I think I have identified over 40 species of bird in Willoughby in recent years, but I dare say that there are many residents, far more expert in ornithology, who could name many more.

Of all the vertebrate wild animal life, it is probably the birds which attract the most amateur and professional observers. Perhaps this is because they present us with such a variety of markings and colours, and shapes and sizes. Birds can be classified according to their zoological groupings, but for the casual observer of our local birds I should like to group them by their effects on our local environment.

Garden birds

Garden visitors are a group of interest to many. Some residents put out peanuts and bird seed mixture, and favourite avian visitors to gardens include several species which everyone recognises, such as robins, wrens, blackbirds, thrushes, blue tits and great tits, hedge sparrows and house sparrows; though sparrows, once so common, seem less numerous than they were.

These small birds are occasionally attacked by sparrow hawks.
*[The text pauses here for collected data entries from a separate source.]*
Calculated properties

| compound | symmetry | system | method | remark | result | measured |
|---|---|---|---|---|---|---|
| tetragonal intermetallic Sc$_{4}$PdIn$_{3}$ | P4/mmm, No. 123 | point defect $\mathrm{W_{Sc}}$ (12-fold site), 25% W | HISS | - | density of electronic states g(E) within roughly 0.4 eV on either side of the Fermi level 0.611 states/eV per atom | - |
| tetragonal intermetallic TiAgAl$_{2}$ | I$\bar{4}$m2, No. 119 | neutral point defect $\mathrm{Ag_{Al}}$ (site 1 of 2), 36-atom cell | v2-sregTM | - | density of electronic states g(E) within roughly 0.4 eV on either side of the Fermi level 0.811 states/eV per atom | - |
| 1T-TiSe2 | P-3m1 | C substituting for Se, 1 in 18 | r2SCAN+D3(BJ) | - | density of electronic states g(E) within roughly 0.4 eV on either side of the Fermi level 0.248 states/eV per atom | - |
| tetragonal intermetallic MoRh$_{8}$ | I4/mmm, No. 139 | - | r²SCAN | - | density of electronic states g(E) within roughly 0.4 eV on either side of the Fermi level 0.965 states/eV per atom | - |
| rhombohedral barium iron oxide (Ba$_{3}$Fe$_{2}$O$_{8}$) | R$\bar{3}$m, No. 166 | - | MS-B86bl | doubtful: the average over energy may be far from the value at the Fermi level itself, and can even change the other way | density of electronic states g(E) within roughly 0.4 eV on either side of the Fermi level 0.470 states/eV per atom | - |
| tetragonal intermetallic Zr$_{4}$Ru$_{5}$Ga | P4/mmm, No. 123 | neutral point defect $\mathrm{V_{Ga}}$, 40-atom cell | SG4 | - | density of electronic states g(E) within roughly 0.4 eV on either side of the Fermi level 0.420 states/eV per atom | - |
| trigonal intermetallic IrPt$_{4}$Ni$_{7}$ | P$\bar{3}$m1, No. 164 | point defect $\mathrm{Co_{Ni}}$ (site 1 of 4), 3.57% Co | GGA-PBEsol | - | density of electronic states g(E) within roughly 0.4 eV on either side of the Fermi level 1.450 states/eV per atom; spin polarisation near the Fermi level -43.80 %; M$_{tot}$ per cell 21.06 μ_B; maximum site-projected spin moment 1.956 μ_B | - |
| triclinic hafnium zirconium palladium arsenide (HfZr$_{2}$Pd$_{4}$As$_{4}$) | P1, No. 1 | neutral point defect $\mathrm{Pd_{Zr}}$ (5-fold site), 33-atom cell | GGA-PBEsol | - | density of electronic states g(E) within roughly 0.4 eV on either side of the Fermi level 0.385 states/eV per atom | - |
| Sc2SbTe | R-3m | neutral Sc vacancy, 28-atom cell | HSE | - | density of electronic states g(E) within roughly 0.4 eV on either side of the Fermi level 0.330 states/eV per atom | - |
| TiTaNb | P3m1 | neutral Ta vacancy, 27-atom cell | HSE | - | density of electronic states g(E) within roughly 0.4 eV on either side of the Fermi level 1.042 states/eV per atom | - |
| tetragonal intermetallic Pd$_{5}$Ag$_{4}$ | I4/mmm, No. 139 | neutral point defect $\mathrm{V_{Ag}}$, 27-atom cell | r2SCAN+rVV10 | - | density of electronic states g(E) within roughly 0.4 eV on either side of the Fermi level 0.657 states/eV per atom | - |
| tetragonal magnesium titanium oxide (MgTi$_{2}$O$_{4}$) | I4$_{1}$/amd, No. 141 | point defect $\mathrm{Cu_{Mg}}$, 1 in 4 | PBEsol+U | doubtful: the cells may differ in a second way, such as a distortion that only some of them made, so their differences needn't come from the stated change | density of electronic states g(E) within roughly 0.4 eV on either side of the Fermi level 0.366 states/eV per atom | - |
| B2 VRu | Pm-3m | - | HSE12 | - | density of electronic states g(E) within roughly 0.4 eV on either side of the Fermi level 1.042 states/eV per atom | - |
| monoclinic zirconium iridium antimonide (Zr$_{10}$IrSb$_{5}$) | C2, No. 5 | point defect $\mathrm{Ta_{Zr}}$ (site 4 of 6), 1 in 20 | BEEF-vdW | - | density of electronic states g(E) within roughly 0.4 eV on either side of the Fermi level 0.804 states/eV per atom | - |
| trigonal Hf$_{3}$S$_{5}$Te | P3m1, No. 156 | - | r2SCAN+D3(BJ) | doubtful | density of electronic states g(E) within roughly 0.4 eV on either side of the Fermi level 0.177 states/eV per atom | - |
| monoclinic ordered Hf$_{0.6}$Zr$_{0.4}$N | Cm, No. 8 | neutral point defect $\mathrm{V_{Zr}}$ (site 1 of 2), 30-atom cell | optB86b-vdW | - | density of electronic states g(E) within roughly 0.4 eV on either side of the Fermi level 0.316 states/eV per atom | - |
| orthorhombic ordered Sn$_{0.5}$Ge$_{0.25}$Si$_{0.25}$ | Ama2, No. 40 | neutral point defect $\mathrm{Ge_{i}}$, 32-atom cell | r²SCAN | - | density of electronic states g(E) within roughly 0.4 eV on either side of the Fermi level 0.150 states/eV per atom | - |
| Ta4InSnC2 | Amm2 | - | GGA-PBEsol | - | density of electronic states g(E) within roughly 0.4 eV on either side of the Fermi level 0.447 states/eV per atom | - |
| HfNb2Si2C5 | Cm | Fe substituting for Nb (site 2 of 2), 1 in 6 | HSE | - | density of electronic states g(E) within roughly 0.4 eV on either side of the Fermi level 0.196 states/eV per atom; spin polarisation near the Fermi level -17.79 %; M$_{tot}$ per cell 4.574 μ_B; maximum site-projected spin moment 3.415 μ_B | - |
| monoclinic NbW$_{3}$Se$_{6}$Te$_{2}$ | Pm, No. 6 | - | DFT-LDA | - | density of electronic states g(E) within roughly 0.4 eV on either side of the Fermi level 0.314 states/eV per atom | - |
| cubic intermetallic Rh$_{7}$Ni | Fm$\bar{3}$m, No. 225 | neutral point defect $\mathrm{V_{Rh}}$ (next to 2 Ni and 10 Rh), 32-atom cell | AM05 | - | density of electronic states g(E) within roughly 0.4 eV on either side of the Fermi level 1.523 states/eV per atom; spin polarisation near the Fermi level -1.04 %; maximum site-projected spin moment 0.666 μ_B | - |
| Ni2Mo3O8 | P63mc | - | GGA-PBEsol | doubtful: a label or description may not fit the structure that was computed | density of electronic states g(E) within roughly 0.4 eV on either side of the Fermi level 0.412 states/eV per atom; spin polarisation near the Fermi level -36.17 %; maximum site-projected spin moment 1.457 μ_B | ordered moment = 1.1 μB (hexagonal, polar honeycomb M2Mo3O8 type, single crystal, for Ni, 2 K, single-crystal neutron diffraction) |
| tetragonal intermetallic WRhPtNi | I$\bar{4}$m2, No. 119 | neutral point defect $\mathrm{V_{Ni}}$, 32-atom cell | GGA-PBEsol | - | density of electronic states g(E) within roughly 0.4 eV on either side of the Fermi level 0.712 states/eV per atom | - |
| Sc4Ge2N | I4/mmm | - | HSE12s | - | density of electronic states g(E) within roughly 0.4 eV on either side of the Fermi level 0.586 states/eV per atom | - |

More colourful visitors include two species of woodpeckers, several finches, fieldfares and redwings, as well as pheasants wandering into gardens from the fields.

Field & countryside birds

Some may regard certain garden visitors as nuisances, because they interfere with attempts to attract the small birds.  These less popular visitors include starlings, collared doves, magpies and jackdaws. Regular visitors to the fields are wood pigeons, rooks and lapwings.

Popular visitors to the parish include cuckoos, swallows, swifts and house martins; and perhaps they are welcomed as harbingers of summer. A resident bird with something of a special diaphanous aura of its own is the barn owl. Then there are the passers by, like the gulls, and the other migrants, which stop for feeding on their way to somewhere else.

Water birds

There are some herons, which meet with a mixed reception from their human neighbours. While some appreciate their slow-motion majestic flight along the line of the brook, pond owners may be less enthusiastic.  Water birds also include mallard ducks and moorhens.

Whatever your personal villains and favourites, I suspect that most would agree that the local birds add some interest and colour to the parish.